Start planning from the start
I waited until after I finished writing my novel to start researching target audiences. I wish I had done it sooner. Keywords on Amazon, Google, etc… are most likely to lure people into buying your work.
Is it fantasy? Okay, but what kind of fantasy? Dark, historical, romantic, paranormal? Look at the most popular publishing sites and see which ones are selling. Who is your competition?
Beta readers are complex. I know! Who is willing to read your work and give you honest feedback? The people I found on social media were very helpful but be prepared that there will not be a quick turnaround unless you pay for the service.
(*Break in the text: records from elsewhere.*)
Relaxed structures: In3GaP4

In In3GaP4, one Ga atom in 4 was replaced by Zn or Pb. All runs used one cell of 32 atoms, in which the atoms and the lattice relaxed.

Zn substituting for Ga in In3GaP4 (P-43m), 1 in 4, relaxed in r2SCAN (VASP):
{"group": "I-43m", "cell": {"a": 11.573}, "sites": [["Ga", "6b", 0, 0, 0.5], ["In", "24g", 0.0021, 0.2495, 0.7505], ["P", "8c", 0.1195, 0.1195, 0.8805], ["P", "24g", 0.1191, 0.1191, 0.38], ["Zn", "2a", 0, 0, 0]]}

Zn substituting for Ga in In3GaP4 (P-43m), 1 in 4, relaxed in PBEsol (VASP):
{"group": "I-43m", "cell": {"a": 11.525}, "sites": [["Ga", "6b", 0, 0, 0.5], ["In", "24g", 0.0021, 0.2494, 0.7506], ["P", "8c", 0.119, 0.119, 0.881], ["P", "24g", 0.1192, 0.1192, 0.3799], ["Zn", "2a", 0, 0, 0]]}

Pb substituting for Ga in In3GaP4 (P-43m), 1 in 4, relaxed in r2SCAN (VASP):
{"group": "I-43m", "cell": {"a": 11.694}, "sites": [["Ga", "6b", 0, 0, 0.5], ["In", "24g", 0.0005, 0.2544, 0.2544], ["P", "8c", 0.134, 0.134, 0.866], ["P", "24g", 0.1175, 0.1175, 0.3799], ["Pb", "2a", 0, 0, 0]]}

Pb substituting for Ga in In3GaP4 (P-43m), 1 in 4, relaxed in PBEsol (VASP):
{"group": "I-43m", "cell": {"a": 11.645}, "sites": [["Ga", "6b", 0, 0, 0.5], ["In", "24g", 0.0007, 0.2543, 0.2543], ["P", "8c", 0.1335, 0.1335, 0.8665], ["P", "24g", 0.1176, 0.1176, 0.3798], ["Pb", "2a", 0, 0, 0]]}

Pb substituting for Ga in In3GaP4 (P-43m), 1 in 4, relaxed in LDA (CP2K):
{"group": "I-43m", "cell": {"a": 11.562}, "sites": [["Ga", "6b", 0, 0, 0.5], ["In", "24g", 0.0009, 0.2539, 0.2539], ["P", "8c", 0.1319, 0.1319, 0.8681], ["P", "24g", 0.1178, 0.1178, 0.38], ["Pb", "2a", 0, 0, 0]]}
Relaxed surfaces of ZrS2Ni (P3m1)

Miller indices refer to the conventional cell with roughly a = 3.7 Å, c = 5.8 Å. A slab's termination, or an adsorbate's site, needn't be the most stable one. Unless it was free, the lattice is the bulk crystal's, which may come from another functional.

A (10-10) slab (5 Ni, 10 S and 5 Zr atoms), relaxed in r2SCAN with the first 9 atoms held:
20
Lattice="3.6905 0 0 0 5.7607 0 0 0 29.9148" pbc="T T F"
Zr 0 5.734 11.761
S 1.845 1.515 12.827
Ni 0 1.952 13.892
S 0 4.245 13.892
Zr 1.845 5.734 14.957
S 0 1.515 16.023
Ni 1.845 1.952 17.088
S 1.845 4.245 17.088
Zr 0 5.734 18.153
S 0 4.211 7.545
Zr 1.845 5.413 8.721
S 0 1.352 9.481
Ni 0 3.564 9.718
Ni 1.845 1.842 10.665
S 1.845 4.124 10.841
S 1.845 1.555 19.212
Ni 0 1.975 20.295
S 0 4.234 20.282
Zr 1.845 0.093 21.206
S 0 1.221 22.448

A (0001) slab (3 Ni, 6 S and 3 Zr atoms), relaxed in r2SCAN with the first 4 atoms held:
12
Lattice="3.6905 0 0 -1.8452 3.196 0 0 0 29.9888" pbc="T T F"
S 1.845 1.065 13.261
Zr 0 0 14.75
S 0 2.131 16.292
Ni 1.845 1.065 16.728
S 1.845 1.065 7.495
Zr 0 0 8.924
S 0 2.131 10.517
Ni 1.845 1.065 10.967
S 1.845 1.065 19.021
Zr 0 0 20.496
Ni 1.845 1.065 22.205
S 0 2.131 22.198

A (01-11) slab (6 Ni, 12 S and 6 Zr atoms), relaxed in r2SCAN with the first 8 atoms held:
24
Lattice="3.6905 0 0 -1.8452 6.5879 0 0 0 30.0862" pbc="T T F"
S 1.845 1.259 13.089
Zr 0 3.077 13.299
S 1.845 4.943 13.482
Ni 0 5.841 14.202
S 0 2.809 15.884
Zr 1.845 4.628 16.093
S 0 6.494 16.277
Ni 0 0.804 16.997
S 0 4.819 7.491
S 1.845 1.715 7.846
Zr 1.845 6.456 8.005
Ni 0 2.722 8.552
S 1.845 6.33 10.434
Zr 1.845 1.606 10.509
S 0 3.424 10.626
Ni 1.845 4.294 11.414
S 1.845 4.328 18.658
Zr 0 6.131 18.885
S 0 1.46 19.062
Ni 1.845 2.388 19.824
Zr 0 1.013 21.502
S 0 5.787 21.482
Ni 0 3.641 21.637
S 1.845 2.708 22.148

A (01-13) slab (7 Ni, 14 S and 7 Zr atoms), relaxed in r2SCAN with the first 9 atoms held:
28
Lattice="3.6905 0 0 -1.8452 11.1856 0 0 0 26.3769" pbc="T T F"
Zr 0 5.465 11.565
S 1.845 3.785 12.293
S 0 9.912 12.438
Ni 1.845 11.05 12.613
Zr 1.845 8.205 13.211
S 0 6.525 13.939
S 0 1.466 14.084
Ni 1.845 2.604 14.259
Zr 0 10.944 14.857
S 1.845 1.524 7.467
Ni 0 2.588 7.895
Zr 1.845 11.141 8.563
S 0 4.485 8.938
S 0 9.506 8.937
Ni 1.845 5.449 9.494
Zr 1.845 2.768 9.902
S 0 1.093 10.733
S 1.845 7.179 10.753
Ni 0 8.331 10.935
S 1.845 9.241 15.585
S 1.845 4.209 15.721
Ni 0 5.462 15.922
Zr 0 2.421 16.543
Ni 1.845 7.402 16.799
S 1.845 0.774 17.213
S 0 6.898 17.748
Zr 1.845 5.052 18.048
S 0 3.469 18.887

A (01-12) slab (7 Ni, 14 S and 7 Zr atoms), relaxed in r2SCAN with the first 12 atoms held:
28
Lattice="3.6905 0 0 0 8.6049 0 0 0 28.6631" pbc="T T F"
S 1.845 6.554 11.779
Zr 0 4.73 12.212
Ni 0 7.638 12.168
S 1.845 2.942 12.605
S 0 0.323 13.919
Ni 1.845 1.407 14.308
Zr 1.845 7.104 14.351
S 0 5.316 14.744
S 1.845 2.698 16.059
Ni 0 3.781 16.448
Zr 0 0.874 16.491
S 1.845 7.69 16.884
S 1.845 1.691 7.458
Ni 0 2.659 8.052
Zr 0 8.554 8.233
S 1.845 6.872 8.268
S 0 4.226 9.54
Ni 1.845 5.315 9.99
Zr 1.845 2.445 10.096
S 0 0.617 10.578
S 0 5.071 18.194
Ni 1.845 6.234 18.612
Zr 1.845 3.204 18.652
S 0 1.409 19.029
Ni 0 8.028 19.938
Zr 0 5.453 20.643
S 1.845 7.301 20.685
S 1.845 3.732 21.163

A (02-21) slab (7 Ni, 14 S and 7 Zr atoms), relaxed in r2SCAN with the first 10 atoms held:
28
Lattice="3.6905 0 0 -1.8452 11.9564 0 0 0 25.4821" pbc="T T F"
Ni 1.845 3.304 11.193
Zr 0 7.234 11.208
S 1.845 9.005 11.823
S 0 11.92 12.12
Zr 0 1.683 12.748
Ni 0 9.71 12.733
S 1.845 3.454 13.362
S 0 6.369 13.659
Ni 0 4.159 14.272
Zr 1.845 8.088 14.288
S 0 4.808 7.518
Zr 1.845 6.278 8.37
S 0 8.125 8.69
S 1.845 11.12 8.972
Ni 1.845 8.863 9.645
Zr 1.845 0.633 9.8
Ni 0 4.642 9.777
S 0 2.446 10.163
S 1.845 5.479 10.719
S 0 9.887 14.887
S 0 0.759 15.169
Zr 1.845 2.509 15.67
Ni 1.845 10.569 15.829
S 0 4.046 16.584
Ni 1.845 5.027 16.555
S 1.845 7.174 16.773
Zr 0 8.99 17.194
S 1.845 10.402 18.104
Relaxed structures: Mn2Fe3Ni7

Biaxial strain was applied to Mn2Fe3Ni7 in the (001) plane. Positive strain is tensile. Indices refer to the conventional cell of the ordered crystal (Fmmm). On the tetragonal axes of the simpler crystal in which Mn and Ni aren't told apart, (001) is of the type {110}. The atoms and the rest of the lattice relaxed, so that the only stress is the imposed one.

Mn2Fe3Ni7 (Fmmm), spin-polarized, relaxed in PBEsol (VASP):
{"group": "Fmmm", "cell": {"a": 4.963, "b": 6.999, "c": 14.996}, "sites": [["Fe", "4b", 0, 0, 0.5], ["Fe", "8i", 0, 0, 0.1629], ["Mn", "8i", 0, 0, 0.3331], ["Ni", "4a", 0, 0, 0], ["Ni", "8f", 0.25, 0.25, 0.25], ["Ni", "16j", 0.25, 0.25, 0.0826]]}

Mn2Fe3Ni7 (Fmmm), -1% biaxial strain in the (001) plane, spin-polarized, relaxed in PBEsol (VASP):
{"group": "Fmmm", "cell": {"a": 4.914, "b": 6.929, "c": 15.108}, "sites": [["Fe", "4b", 0, 0, 0.5], ["Fe", "8i", 0, 0, 0.163], ["Mn", "8i", 0, 0, 0.3331], ["Ni", "4a", 0, 0, 0], ["Ni", "8f", 0.25, 0.25, 0.25], ["Ni", "16j", 0.25, 0.25, 0.0826]]}

Mn2Fe3Ni7 (Fmmm), -0.5% biaxial strain in the (001) plane, spin-polarized, relaxed in PBEsol (VASP):
{"group": "Fmmm", "cell": {"a": 4.939, "b": 6.964, "c": 15.052}, "sites": [["Fe", "4b", 0, 0, 0.5], ["Fe", "8i", 0, 0, 0.1629], ["Mn", "8i", 0, 0, 0.3331], ["Ni", "4a", 0, 0, 0], ["Ni", "8f", 0.25, 0.25, 0.25], ["Ni", "16j", 0.25, 0.25, 0.0826]]}

Mn2Fe3Ni7 (Fmmm), +0.5% biaxial strain in the (001) plane, spin-polarized, relaxed in PBEsol (VASP):
{"group": "Fmmm", "cell": {"a": 4.988, "b": 7.034, "c": 14.949}, "sites": [["Fe", "4b", 0, 0, 0.5], ["Fe", "8i", 0, 0, 0.1628], ["Mn", "8i", 0, 0, 0.3331], ["Ni", "4a", 0, 0, 0], ["Ni", "8f", 0.25, 0.25, 0.25], ["Ni", "16j", 0.25, 0.25, 0.0825]]}

Mn2Fe3Ni7 (Fmmm), +1% biaxial strain in the (001) plane, spin-polarized, relaxed in PBEsol (VASP):
{"group": "Fmmm", "cell": {"a": 5.013, "b": 7.069, "c": 14.903}, "sites": [["Fe", "4b", 0, 0, 0.5], ["Fe", "8i", 0, 0, 0.1627], ["Mn", "8i", 0, 0, 0.3331], ["Ni", "4a", 0, 0, 0], ["Ni", "8f", 0.25, 0.25, 0.25], ["Ni", "16j", 0.25, 0.25, 0.0825]]}

Mn2Fe3Ni7 (Fmmm), +1% biaxial strain in the (001) plane, other dimensions held, spin-polarized, relaxed in PBEsol (VASP):
{"group": "Fmmm", "cell": {"a": 5.013, "b": 7.069, "c": 14.998}, "sites": [["Fe", "4b", 0, 0, 0.5], ["Fe", "8i", 0, 0, 0.1626], ["Mn", "8i", 0, 0, 0.3331], ["Ni", "4a", 0, 0, 0], ["Ni", "8f", 0.25, 0.25, 0.25], ["Ni", "16j", 0.25, 0.25, 0.0825]]}

Relaxed structures: FeCo2Se4

Films of FeCo2Se4 with (001) faces were cut to different thicknesses. Each has the bulk's composition, and bare surfaces. Indices refer to the conventional cell of the ordered crystal (C2/m). The in-plane lattice was held at the bulk's, and all atoms relaxed.

The (001) surface of FeCo2Se4 (C2/m), 5.4 Å film, spin-polarized, relaxed in PBE (VASP):
7
Lattice="3.5416 0 0 -1.7708 6.1191 0 0 0 17.8901" pbc="T T F"
Se 1.771 2.122 6.746
Se 0 4.582 8.052
Co 1.771 0.674 8.448
Fe 1.771 3.01 8.945
Co 1.771 5.346 9.442
Se 0 1.438 9.838
Se 1.771 3.898 11.144

The (001) surface of FeCo2Se4 (C2/m), 10.7 Å film, spin-polarized, relaxed in PBE (VASP):
14
Lattice="3.5416 0 0 -1.7708 6.1191 0 0 0 23.2651" pbc="T T F"
Se 1.771 1.89 6.771
Se 0 4.467 8.315
Co 1.771 0.539 8.538
Fe 1.771 3.027 8.775
Se 0 1.459 9.672
Co 1.771 5.273 10.246
Se 1.771 3.303 11.493
Se 0 5.728 11.772
Co 0 3.758 13.019
Se 0 1.452 13.593
Fe 0 6.003 14.49
Co 1.771 2.373 14.727
Se 1.771 4.564 14.95
Se 1.771 1.022 16.494

The (001) surface of FeCo2Se4 (C2/m), 16.1 Å film, spin-polarized, relaxed in PBE (VASP):
21
Lattice="3.5416 0 0 -1.7708 6.1191 0 0 0 28.6401" pbc="T T F"
Se 1.771 2.025 6.79
Se 0 4.484 8.36
Co 1.771 0.567 8.471
Fe 1.771 3.065 8.894
Se 0 1.452 9.574
Co 1.771 5.362 10.299
Se 1.771 3.274 11.403
Se 0 5.817 11.822
Co 0 3.731 12.861
Se 0 1.655 14.122
Fe 0 6.02 14.32
Se 1.771 4.266 14.518
Co 1.771 2.191 15.779
Se 1.771 0.105 16.818
Se 0 2.647 17.237
Co 0 0.56 18.341
Se 1.771 4.47 19.066
Fe 0 2.857 19.746
Co 0 5.355 20.169
Se 1.771 1.438 20.28
Se 0 3.897 21.851

Relaxed crystal structures

Ta4C3N (P63/mmc), relaxed in r2SCAN:
{"group": "P6_3/mmc", "cell": {"a": 3.081, "c": 21.462}, "sites": [["Ta", "4e", 0, 0, 0.1827], ["Ta", "4f", "1/3", "2/3", 0.0616], ["N", "2d", "1/3", "2/3", 0.75], ["C", "2a", 0, 0, 0], ["C", "4f", "1/3", "2/3", 0.6221]]}

Ta4BC3 (Cmcm), relaxed in r2SCAN:
{"group": "Cmcm", "cell": {"a": 3.172, "b": 35.932, "c": 3.139}, "sites": [["Ta", "4c", 0, 0.0359, 0.25], ["Ta", "4c", 0, 0.156, 0.25], ["Ta", "4c", 0, 0.28, 0.25], ["Ta", "4c", 0, 0.4061, 0.25], ["B", "4c", 0, 0.486, 0.25], ["C", "4c", 0, 0.0962, 0.25], ["C", "4c", 0, 0.2183, 0.25], ["C", "4c", 0, 0.344, 0.25]]}

Ti4C3N (C2/m), relaxed in r2SCAN:
{"group": "C2/m", "cell": {"a": 10.095, "b": 3.042, "c": 5.269, "beta": 100.06}, "sites": [["Ti", "4i", 0.1245, 0, 0.3742], ["Ti", "4i", 0.374, 0, 0.1256], ["N", "2a", 0, 0, 0], ["C", "2d", 0, 0.5, 0.5], ["C", "4i", 0.7507, 0, 0.2483]]}

Ti4C3N (I4/mmm), relaxed in r2SCAN:
{"group": "I4/mmm", "cell": {"a": 4.301, "c": 17.204}, "sites": [["Ti", "2a", 0, 0, 0], ["Ti", "2b", 0, 0, 0.5], ["Ti", "4e", 0, 0, 0.2502], ["Ti", "8g", 0, 0.5, 0.125], ["N", "4e", 0, 0, 0.1242], ["C", "4e", 0, 0, 0.3744], ["C", "4c", 0, 0.5, 0], ["C", "4d", 0, 0.5, 0.25]]}

Relaxed surfaces of SrSn2As2 (R-3m)

Miller indices refer to the conventional cell with roughly a = 4.2 Å, c = 26.9 Å. A slab's termination, or an adsorbate's site, needn't be the most stable one. Unless it was free, the lattice is the bulk crystal's, which may come from another functional.

A (0001) slab (4 As, 4 Sn and 2 Sr atoms), relaxed in r2SCAN:
10
Lattice="4.2415 0 0 -2.1207 3.6732 0 0 0 31.0861" pbc="T T F"
Sn 0 0 7.671
As 2.121 1.224 9.072
Sr 0 2.449 11.05
As 0 0 13.036
Sn 2.121 1.224 14.393
Sn 0 2.449 16.693
As 0 0 18.05
Sr 2.121 1.224 20.036
As 0 2.449 22.014
Sn 0 0 23.415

One of the most complex parts of writing a novel is editing. It takes patience and a lot of coffee. I recommend taking the editing process in stages. I started by just focusing on spelling. Then I combed through and looked at my punctuation. Then capitalization, and so forth. Doing this by chapter is more manageable- you feel more productive (in my opinion).
Get your name out there
A book doesn’t sell itself; you need to build your audience before the book is complete. Get on social media and interact with more than just a ‘like.’ Talk to people, encourage, and cheer on fellow writers! Be a part of the community and they will support you. I don’t know how many new fabulous books and writers I have found from interactions on social media- at least 20!
A book is judged by its cover
That old saying – don’t judge a book by its cover? Throw it out. Maybe back in the day when there were no computer graphics, 3D prints, or things that glitter. Today, readers pick up a book almost entirely based on its cover.
Therefore, spend the money to get it done by a company that understands how to format it for easy upload to publishing companies. I paid $70.00 for my cover and had a fabulous team at GetCovers.com. Some authors spend more, and others invest less—your call.
BUT- get it done right the first time. First impressions mean everything in the book business.